• Prompt:
Tally up the lines below containing the string "PLYP", then write the number alone.
****************************************
DFT results

compound & space group & system & functional & remark & result \\
\hline
complex of one oxygen vacancy and one added hydrogen atom near the boundary between an amorphous Al2O3 film and bixbyite-phase In2O3(001) & - & 0.1 Å from interface 1 on the amorphous Al2O3 side & HSE06 & one site in one model; a metastable level; the passivant doesn't stay bonded at the defect; this method missed its lab check & transition level above valence band of bixbyite In2O3 (+3/+2) 2.54 eV; transition level above valence band of bixbyite In2O3 (+2/+1) 2.32 eV \\
amorphous Al2O3 with 7.2 OH per nm² & - & reaction C4H10O3P* + H2 → BuPO3H2 + H* at a full inhibitor layer of butylphosphonic acid (bound by BuPO3H2 + OH* → PC4H10O3* + H2O; 5.4 per nm²), 1.11 nm² cell & HSE06-D3(BJ)//r²SCAN+rVV10 & r2SCAN+rVV10 missed its lab check on layers' densities and losses; one patch of a glass that a learned potential made; the reference surface relaxed to a lower form; the slab has a lower form & reaction energy (from the separated reactants to the adsorbed products) 1.60 eV \\
reaction Mo(N(CH3)2)4(g) + 3 BH3(g) → Mo(s) + 3 BH2N(CH3)2(g) + HN(CH3)2(g) + H2(g) & - & - & CCSD(T) with measured sublimation enthalpies & - & reaction enthalpy at 298 K -6.99 eV \\
Ge(GeH3)2(OH)-H oxidation at the Ge-H bond (Ge cluster model, oxidant: AcOOH, solvent: water) & - & one-step oxidation pathway at c_etchant = 1 M, model with 3 additional explicit H₂O & ωB97M-V/SMD//B3LYP-D4 & this method missed its lab check; probably too high, as this functional overestimates saddles with a long O-O bond & electronic energy of the transition state relative to the separated reactants (Ge-O forms, H-O forms, Ge-H breaks and O-O breaks) 64.9 kJ/mol \\
ZrO2:(Ga,Ta) in the polar Pca2₁ phase, on 3.12% and 3.12% of cation sites respectively & - & unstressed, disorder represented by a single Zr30GaTaO64 quasirandom cell & PBEsol & not checked against measurements & mean optical permittivity 5.52 \\
gaseous CoHCl2 & - & name: dichlorohydridocobalt & ωB97X-D3(BJ) & - & Co-H distance 1.447 Å; Co-Cl distance (center to ligand) 2.080 Å; Cl-Co-Cl angle 177 degrees; smallest Cl-Co-H angle 91 degrees; largest Cl-Co-H angle 92 degrees \\
nickel disilicide (NiSi2) & Fm-3m & beryllium at the nickel position (BeNi) & RPBE & not checked against measurements & relaxation volume 1.0 Å³; slope of the formation energy with tensile biaxial strain in the (001) plane -5 meV/%; slope of the formation energy with tensile strain under uniaxial stress along [100] -1 meV/% \\
amorphous SiO2 with 4.1 OH per nm² & - & (dimethylamino)dimethyl(3,3,3-trifluoropropyl)silane adsorbed, 1.45 nm² cell & transition-state theory on optB88-vdW//r²SCAN+rVV10 & not checked against measurements; one patch of a glass that a learned potential made; the slab has a lower form & Arrhenius activation energy of molecular desorption (250 °C) 1.31 eV; log10 of the rate constant of molecular desorption in s⁻¹ (150 °C) 3.8; log10 of the rate constant of molecular desorption in s⁻¹ (250 °C) 6.9; log10 of the rate constant of molecular desorption in s⁻¹ (350 °C) 8.9; log10 of the rate constant of molecular desorption in s⁻¹ (450 °C) 10.3 \\
reaction Ru(tmm)(CO)3* + O* → Ru(CH2C(CH)CH2)(CO)3* + OH* on Ru(0001) precovered with 10.1 O per nm² & - & 1.59 nm² cell, tmm: trimethylenemethane & rev-vdW-DF2 & this method missed its lab check on clean surfaces' barriers; the clean surface's cell may differ in width & energy of the transition state less that on the clean surface, both relative to the gas 2.86 eV \\
solid In(hfac)(Me)2 & - & crystalline molecular solid, I41/a, 8 formula units per primitive unit cell, crystallographic disorder removed in the model & r²SCAN-D4//rev-vdW-DF2 & the same calculation in rev-vdW-DF2 missed its lab check on differences between like compounds; the volume may be wrong, to judge by measurements; a free molecule has an imaginary mode & static sublimation energy (no vibrations) 91.0 kJ/mol; sublimation enthalpy at 298 K 84.7 kJ/mol; D4 dispersion part of the static sublimation energy 46.2 kJ/mol \\
an isolated pair of neutral Cl and Br atoms & - & lowest electronic state found, positive if the Br end is positive & scalar-relativistic r²SCAN & - & dipole moment (0.2 Å apart) -1.34 D; dipole moment (0.25 Å apart) -2.38 D; dipole moment (0.3 Å apart) -2.79 D; dipole moment (0.35 Å apart) -3.44 D; dipole moment (0.4 Å apart) -1.87 D; dipole moment (0.45 Å apart) -2.30 D \\
aluminum (Al) & Fm-3m & pair of substitutional copper (replacing aluminum) and interstitial boron atoms, supercell of 108 sites, d_pair = 2.11 Å, no host neighbors in common, CN(B–Al) = 5 & r2SCAN & - & change in the relaxation volume on pairing -0.1 Å³; largest displacement of a host atom 0.12 Å; Bader charge of Cu -1.02 e; shortest Cu-Al distance 2.58 Å; displacement of Cu off the lattice site 0.35 Å; Bader charge of B -3.12 e \\
cobalt monosilicide (CoSi) & P2_13 & suspended (100)-oriented film, 0.44 nm in thickness,, slab of 8 atomic layers ending in Co/Si on each side, both truncated 0.87 Å above the next Co/Si plane, 300 K, current flow along the in-plane <100> axis of higher conductance & PBEsol + non-self-consistent spin-orbit coupling on rescaled r²SCAN geometries & not checked against measurements; the relaxation wasn't fully converged; functionals differ widely on its moments & ballistic conductance per width 2.04 G₀/nm; ballistic conductance per cross-sectional area 0.361 ×10¹⁵ S/m²; ratio to the bulk's ballistic conductance per area 4.85; ratio to the bulk's conductivity (at the same constant relaxation time) 5.49 \\
decomposition of chemisorbed or physisorbed CH3CH2CH2CH3 to surface-bound CH3CH2CH2CH2 and H on Al/Rh-terminated RhAl(110) & - & - & RPBE//rev-vdW-DF2 & the reactant is unbound in this method, so this means little & activation barrier from the adsorbed reactant 1.01 eV \\
a-InGaZnO4 (low density, 4.75 g/cc) & - & interstitial H (charge 0; as H on metal; nearest metals Zn at 1.7 Å, Ga at 2.0 Å, Zn at 3.3 Å, Zn at 3.7 Å and In at 3.7 Å) & r2SCAN & not checked against measurements; a learned potential made the glass; the structure isn't a minimum in HSE06; this form is never the stable one in HSE06 & standard deviation of the whole ESR pattern from In, Ga and H hyperfine splittings 14.5 mT; standard deviation of the whole ESR pattern from In, Ga and H hyperfine splittings (without the nucleus that adds most) 11.3 mT; participation ratio of the spin (as a share of a cell of about 170 atoms) 0.042 \\
Pd-terminated Fe2P-type Pd2Si(10-10) with a flat, clean surface & - & cut with its top layer 0.34 Å above the next (Si) layer, primitive surface cell & r²SCAN + Boltzmann transport & this method missed its lab check on pure metals & diffuseness 1 - p of electron scattering (share of drift momentum lost, 0 if specular) 0.372; added resistivity times thickness per surface of a thick film (averaged over current directions) 11.40 μΩ cm nm; added resistivity times thickness per surface of a thick film (current along [0001]) 6.06 μΩ cm nm; added resistivity times thickness per surface of a thick film (current along [1-210]) 16.69 μΩ cm nm; diffuseness 1 - p of electron scattering (share of drift momentum lost, 0 if specular) (before relaxation) 0.355; added resistivity times thickness per surface of a thick film (if it were fully diffuse) 30.64 μΩ cm nm \\
gaseous allyl⁺ & - & singlet, cation of: allyl radical & ωB97X-D3(BJ) & - & Hirshfeld charge on each CH2 group 0.44 e; Hirshfeld charge on the CH group 0.12 e \\
aqueous reaction of HF with Si(NH2)F2–NH2 (a molecular model of silicon nitride) to cleave the Si–N linkage & - & associative attack at 1 molar etchant, with 3 more water molecules included explicitly & PBE0-D3(BJ)/SMD//B3LYP-D4 & this method missed its lab check & Gibbs energy of the reactant complex relative to the separated reactants (25 °C) 21.4 kJ/mol; Gibbs energy of the first transition state relative to the separated reactants (Si-O forms and H transfer, 25 °C) 34.3 kJ/mol; Gibbs energy of the first intermediate relative to the separated reactants (adduct, 25 °C) 10.3 kJ/mol; Gibbs energy of the second transition state relative to the separated reactants (2 H transfers, 25 °C) 15.0 kJ/mol; Gibbs energy of the second intermediate relative to the separated reactants (adduct, 25 °C) -25.8 kJ/mol; Gibbs energy of the third transition state relative to the separated reactants (2 H transfers, 25 °C) -20.9 kJ/mol \\
polar orthorhombic (Pca21) HfO2 with uncompensated vacancies on 6.25% of the O sites & - & stress-free, Hf32O60 cell & r²SCAN+rVV10 & not checked against measurements & mean static permittivity (at fixed strain) 21.8; mean optical permittivity 5.72; static permittivity along the long axis a (at fixed strain) 20.3; static permittivity along b (at fixed strain) 23.4; static permittivity along the polar axis c (at fixed strain) 21.8 \\
gaseous TeO2F & - & name: fluorodioxotellurium & binary-encounter-Bethe (BEB) theory on Hartree-Fock orbitals with an ωB97M-V threshold & not checked against measurements & peak total electron-impact ionization cross section 6.93 Å²; electron energy at the peak of the ionization cross section 96 eV \\
Mo2N(001) slab (β phase, Mo/N termination) with CH3NCH2 adsorbed & - & - & RPBE//rev-vdW-DF2 & the same calculation in rev-vdW-DF2 missed its lab check & adsorption energy (negative if bound) -1.28 eV; formation energy (against CH4(g), NH3(g) and H2(g)) 2.04 eV \\
C & Fd-3m & recoiling C atom, bonded to 4 C, 184-atom cell at 0 K, kicked along [-1 -0.52 -0.09], 43° from pointing at a bonded neighbour, on a line that passes 0.8 Å from the C atom 2.4 Å ahead & r²SCAN molecular dynamics & - & greatest kinetic energy of any other atom (after a recoil of 11.9 eV) 1.4 eV; greatest kinetic energy of any other atom (after a recoil of 17.2 eV) 2.2 eV; greatest kinetic energy of any other atom (after a recoil of 20.6 eV) 2.0 eV; greatest kinetic energy of any other atom (after a recoil of 24.8 eV) 1.8 eV; greatest kinetic energy of any other atom (after a recoil of 29.7 eV) 3.5 eV; greatest kinetic energy of any other atom (after a recoil of 35.7 eV) 7.6 eV \\
nitrogen substituting for oxygen in amorphous indium gallium zinc oxide (In:Ga:Zn = 1:3:2) & - & site: O, original bonds: O–Ga 1.82 Å, O–Ga 1.83 Å, O–Zn 1.99 Å & HSE06 & a learned potential made the glass; not checked against measurements, and a related check on crystals missed; a single hole may be bound too weakly; one site in one model & effective correlation energy U 0.03 eV \\
the aqueous cleavage of the Si-H bond of SiH2F-H by OH⁻ & - & 3 further explicit waters, etchant at 1 mol/L, associative path & ωB97M-V/SMD//B3LYP-D4 & this method missed its lab check & gas-phase electronic part of the Gibbs energy barrier at 25 °C 52.5 kJ/mol; continuum solvation part of the Gibbs energy barrier at 25 °C 15.5 kJ/mol; zero-point part of the Gibbs energy barrier at 25 °C -12.6 kJ/mol; thermal enthalpy part of the Gibbs energy barrier at 25 °C -3.2 kJ/mol; entropic (-TΔS) part of the Gibbs energy barrier at 25 °C 6.9 kJ/mol \\
gaseous CH2FCN⁻ & - & doublet, much stretched, anion of: fluoroacetonitrile & ωB97X-D3(BJ) & - & shortest C-F distance 2.167 Å; shortest C-H distance 1.077 Å; C-C distance 1.392 Å; shortest C-N distance 1.167 Å \\
gaseous W(vinyl)F5⁺ & - & doublet, rearranged, cation of: pentafluoro(vinyl)tungsten & ωB97X-D3(BJ) & - & zero-point energy 1.526 eV \\
fluorinated rutile GeO2(110), with 5.6 terminal F and 5.6 bridging F per nm² & - & surface F atom (bonded to 2 Ge; 0.7 Å below the surface's top heavy atom; one of 6 alike) & r²SCAN ΔSCF on r²SCAN+rVV10 geometries & its lab check passed, but had no case like this & core-level F 1s binding energy (from the vacuum level, calibrated to one measured line) 693.94 eV \\
gas-phase dissociative electron attachment e⁻ + Ru(allyl)2(CO)2 → Ru(allyl)(CO)2⁻ + allyl & - & - & ωB97M-V//ωB97X-D3(BJ) & not checked against measurements & thermochemical threshold energy at 0 K 0.85 eV \\
MgO & Fm-3m & interstitial H next to interstitial H, charge 0, C3v symmetry, local vibrational mode: the highest of 4, mainly a stretch of H-H & r2SCAN & the structure may be metastable in r2SCAN; the structure changed as it relaxed; rough, as the stretch pulls hard on its neighbours & harmonic wavenumber 3474 cm-1; harmonic wavenumber (78-site cell, one k-point) 3496 cm-1; harmonic wavenumber (D in place of H at both of the defect's H) 2460 cm-1 \\
Rb2Au3 & Immm & r²SCAN geometry, a < b < c setting & r²SCAN + SOC + Boltzmann transport with a constant relaxation time & the same calculation in r2SCAN missed its lab check on Hall coefficients for a constant mean free path; so anisotropic that a polycrystal's value can lie far from the mean & ordinary weak-field Hall coefficient at 295 K (negative if electron-like) (field along a) -4.32 ×10⁻¹⁰ m³/C; ordinary weak-field Hall coefficient at 295 K (negative if electron-like) (field along b) -4.36 ×10⁻¹⁰ m³/C; ordinary weak-field Hall coefficient at 295 K (negative if electron-like) (field along c) 0.706 ×10⁻¹⁰ m³/C; ordinary weak-field Hall coefficient at 295 K (negative if electron-like) (averaged over directions) -2.66 ×10⁻¹⁰ m³/C \\
gas-phase dissociative electron attachment e⁻ + SnCl(NMe2)2 → Sn(NMe2)2 + Cl⁻ & - & - & ωB97M-V//ωB97X-D3(BJ) & not checked against measurements & thermochemical threshold energy at 0 K -1.32 eV \\
amorphous multicomponent oxide with In, Ga and Zn cations in a mole ratio of 3:1:2 & - & Zn atom (bonded to 4 O at 1.93 to 2.15 Å), no defects, quench #3 & r2SCAN & such values missed their lab check; a learned potential made the glass & quadrupole coupling C_Q of ⁶⁷Zn -27.5 MHz; field-gradient asymmetry η 0.48 \\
Simulation summary

Task: estimate the r2SCAN meta-GGA result for AsLaO4 (I41/amd, tetragonal).
Answer: mean atomic volume 15 Å^3/atom

Task: estimate the r2SCAN meta-GGA result for Fe2Ni3Th (P6/mmm, hexagonal).
Answer: mean atomic volume 14 Å^3/atom

Task: estimate the r²SCAN+rVV10 result for Te3Y2 (C2/m, monoclinic).
Answer: mean atomic volume 35 Å^3/atom

Q: What does r²SCAN+rVV10 give for Na2Se (P4/nmm, tetragonal)?
A: The mean atomic volume is 24 Å^3/atom.
As measured, Na2Se (Fm-3m) has a volume of 26.31 Å³/atom (diffraction).

Task: estimate the r2SCAN meta-GGA result for defect chalcopyrite Al2CdTe4.
Answer: mean atomic volume 33 Å^3/atom

Task: estimate the r²SCAN+U result for CoUTiO6 (P312).
Answer: mean atomic volume 12 Å^3/atom

Q: What does r²SCAN+rVV10 give for Cs2InNaSb2 (Ibam, orthorhombic)?
A: The mean atomic volume is 39 Å^3/atom.

Task: estimate the r2SCAN meta-GGA result for Co6Ga6Zr (Immm, orthorhombic).
Answer: mean atomic volume 13 Å^3/atom

Task: estimate the r²SCAN+U result for AsCo2HO5 (Pnnm, orthorhombic).
Answer: mean atomic volume 12 Å^3/atom
In the lab, AsCo2HO5 (Pnnm) shows a volume of 11.88 Å³/atom (293 K, diffraction).

Task: estimate the r2SCAN meta-GGA result for KSnAs (P-43m).
Answer: mean atomic volume 32 Å^3/atom
Experiment gives KSnAs (P63mc) a volume of 31.13 Å³/atom (diffraction).

Task: estimate the r²SCAN+rVV10 result for BeKP (P4/nmm, tetragonal).
Answer: mean atomic volume 19 Å^3/atom

Q: What does r2SCAN meta-GGA give for As3IrRuS (P-1, triclinic)?
A: The mean atomic volume is 17 Å^3/atom.

Q: What does r2SCAN meta-GGA give for AgF6U (P42/m, tetragonal)?
A: The mean atomic volume is 15 Å^3/atom.

Task: estimate the DFT (PBE) result for Cl4Na2Ti (Pbam, orthorhombic).
Answer: mean atomic volume 23 Å^3/atom
As measured, it has a volume of 22.92 Å³/atom (diffraction).

Task: estimate the r2SCAN meta-GGA result for BaLaO6Ti2 (Fm-3m, cubic).
Answer: mean atomic volume 12 Å^3/atom

Task: estimate the r2SCAN meta-GGA result for CuF6Li (Fm-3m, cubic) (spin-unpolarized).
Answer: mean atomic volume 13 Å^3/atom

Task: estimate the r²SCAN+rVV10 result for Al2BrClO2 (Pm, monoclinic).
Answer: mean atomic volume 17 Å^3/atom

Task: estimate the r²SCAN+rVV10 result for INNb (Pmmn, orthorhombic).
Answer: mean atomic volume 22 Å^3/atom

Q: What does r²SCAN+rVV10 give for ClMg2P (R-3m, rhombohedral)?
A: The mean atomic volume is 20 Å^3/atom.

Q: What does r2SCAN meta-GGA give for Ag3S4Ta (Pmn21, orthorhombic)?
A: The mean atomic volume is 23 Å^3/atom.

Q: What does r²SCAN+rVV10 give for CdCu2SnTe4 (I-4, tetragonal)?
A: The mean atomic volume is 30 Å^3/atom.

Task: estimate the DFT (PBE) result for LiLu4RhSi4 (P21/m, monoclinic).
Answer: mean atomic volume 19 Å^3/atom

Q: What does r2SCAN meta-GGA give for Co4GaY (Cmmm, orthorhombic)?
A: The mean atomic volume is 14 Å^3/atom.

Q: What does r²SCANh give for Ba3GeHf2O9 (P63/mmc, hexagonal)?
A: The mean atomic volume is 14 Å^3/atom.

Task: estimate the r²SCAN+rVV10 result for Br2Fe4Se3 (P4, tetragonal).
Answer: mean atomic volume 23 Å^3/atom

Task: estimate the r²SCAN+rVV10 result for AgHgIS (Pmma, orthorhombic).
Answer: mean atomic volume 29 Å^3/atom
Measurements on AgHgIS (Pmma) find a volume of 29.06 Å³/atom (diffraction).

Q: What does r2SCAN meta-GGA give for LaLiTe2 (R-3m, rhombohedral)?
A: The mean atomic volume is 32 Å^3/atom.

Task: estimate the DFT (PBE) result for Nb5Sb4 (I4/m, tetragonal).
Answer: mean atomic volume 22 Å^3/atom
Measurements on it find a volume of 21.02 Å³/atom (diffraction).

Task: estimate the r²SCAN+rVV10 result for LaPS4Th2 (Pna21, orthorhombic).
Answer: mean atomic volume 24 Å^3/atom

Q: What does r²SCANh give for CuS7Sc3Si (P63, hexagonal)?
A: The mean atomic volume is 18 Å^3/atom.

Task: estimate the r²SCAN+U result for orthorhombic perovskite NaO3U.
Answer: mean atomic volume 14 Å^3/atom
Experiment gives it a volume of 14.14 Å³/atom (diffraction).

Task: estimate the r²SCAN+U result for Cl2Mn (P2/m, monoclinic).
Answer: mean atomic volume 23 Å^3/atom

ωB97M-V//ωB97X-D3(BJ) run on gas-phase dissociative electron attachment e⁻ + SiH3(dmae) → SiH3⁻ + dmae, dmae: 2-dimethylaminoethoxo (remark: not checked against measurements) finished: reaction threshold energy from thermochemistry at 0 K = 3.30 eV
r2SCAN on r2SCAN+rVV10 geometries run on (101) face of alpha-cristobalite SiO2 carrying 4.9 hydroxyls per square nanometre as single silanols, In atom (bonded to 3 C, and to O of the surface) of intact adsorbed InMe3, adsorption density 0.61 nm⁻² finished: Bader charge on In in the ground state = 1.26 e, atoms-in-molecules (AIM) charge on In with the core vacancy present and its charge counted = 1.63 e, gain in QTAIM electron population of the adsorbate due to the core hole (exaggerates the charge transfer) = 0.09
RPBE + defect scattering theory run on orthorhombic Rh2Si in No. 62, Si-on-Rh antisite, 4c Rh position, closest atom Si at 2.39 Å (remark: not checked against measurements) finished: direction-averaged residual resistivity per atomic percent in the dilute limit = 62.1 μΩ cm per at.%
r2SCAN+rVV10 run on organosilicate glass (SiCOH) with two methyl groups to three Si (modelled as Si27C18O45H54), reaction Si-CH3 + HBr → Si-Br + CH4 of one molecule with one Si-CH3 bond, at one 1.85 Å bond picked as typical, with the attacked Si bonded to 3 O and 1 C, and the leaving C to 3 H and 1 Si at angles of 108°, 112° and 113° to the bond, at the transition state (remark: the glass is a bond-switching model; a higher saddle may lie on the way) finished: imaginary-mode wavenumber with the rest of the host held rigid = 280 cm-1, Si(attacked)–C(leaving) distance = 2.13 Å, distance of the molecule's bromine atom from the attacked silicon atom = 3.47 Å, Br(molecule)–H(transferred) distance = 2.55 Å, internuclear distance r from the migrating H to the leaving-group C = 1.13 Å
CCSD(T)//ωB97X-D3(BJ) run on the gas-phase dissociative electron attachment e⁻ + CF3CH=CHCF3 → CF3CHCHCF2⁻ + F, parent molecule: (E)-1,1,1,4,4,4-hexafluoro-2-butene (remark: not checked against measurements) finished: reaction threshold energy from thermochemistry at 0 K = 3.33 eV
B2GP-PLYP-D3(BJ)//ωB97X-D3(BJ) run on F atom loss from gaseous C2HF5 to form CHF2CF2, parent molecule: pentafluoroethane (remark: not checked against measurements) finished: bond dissociation energy (BDE) at 0 K = 5.27 eV
PBEsol ΔSCF on r2SCAN+rVV10 geometries run on 0.25 ML O(hcp)/Ru(0001)-(2×2), Si atom (in ISi; bonded to I, and to O and Ru of the surface) of reacted SiI4 (split into ISi (on O and Ru) and 3 × I (on Ru)), adsorption density 0.99 nm⁻² (remark: not checked against measurements; other products may be lower) finished: ΔE_B(Si 2p3/2) relative to Si bound to 4 I in SiI4(g), with the adsorbate-free work function φ added to the Fermi-referenced E_B = -3.09 eV
B2GP-PLYP-D3(BJ)//ωB97X-D3(BJ) run on gas-phase ion-pair formation e⁻ + Hf(NH2)2(NMe2) → Hf(NH2)2⁺ + NMe2⁻ + e⁻ (remark: not checked against measurements) finished: reaction threshold energy from thermochemistry at 0 K = 9.66 eV
scalar-relativistic ωB97M-V run on isolated system of one neutral magnesium atom and one neutral osmium atom, lowest-energy electronic solution found, classical scattering integral over the repulsive part of the pair potential, energy as E_CM (remark: not checked against measurements) finished: momentum-transport cross section for collisions at 100 eV = 3.77 Å², momentum-transport cross section for collisions at 300 eV = 2.29 Å², momentum-transport cross section for collisions at 1000 eV = 1.18 Å², momentum-transport cross section for collisions at 3000 eV = 0.592 Å²
r2SCAN+rVV10 run on tetragonal (P42/nmc) ZrO2, clamped to the polar phase's (101) plane at -1% biaxial strain, in its own lowest orientation (remark: not checked against measurements) finished: computed electronic band gap = 4.63 eV
r2SCAN on HSE06 geometries run on h-boron nitride in No. 194, vacancy–H defect pair (V_{N}–H_{i}), at the measured lattice, charge +1, spin 1/2, about Cs symmetry, nucleus: B with 3 N at 1.44 to 1.49 Å, 2.43 Å from the atom with the most spin, mean of 2 alike (remark: this charge is never the stable one) finished: ¹¹B quadrupolar coupling constant C_Q = 3.59 MHz, Voronoi spin population of the atom = 0.006 electrons
PBEsol ΔSCF on r2SCAN+rVV10 geometries run on Ge(100)-(2×1), with one SH and one H on each dimer, and every SH on the same side of the row, surface Ge atom (bonded to S and 3 Ge; 2.1 Å below the surface's top heavy atom; one of 4 alike) (remark: its lab check passed, but had no case like this; a 3p hole stands in for the 3d one) finished: Ge 3d5/2 photoelectron peak position on a vacuum-referenced binding-energy scale calibrated with one experimental line = 34.51 eV, E_B(Ge 3d5/2) − E_B(substrate Ge 3d5/2) = 0.33 eV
****************************************
• Expected output:
2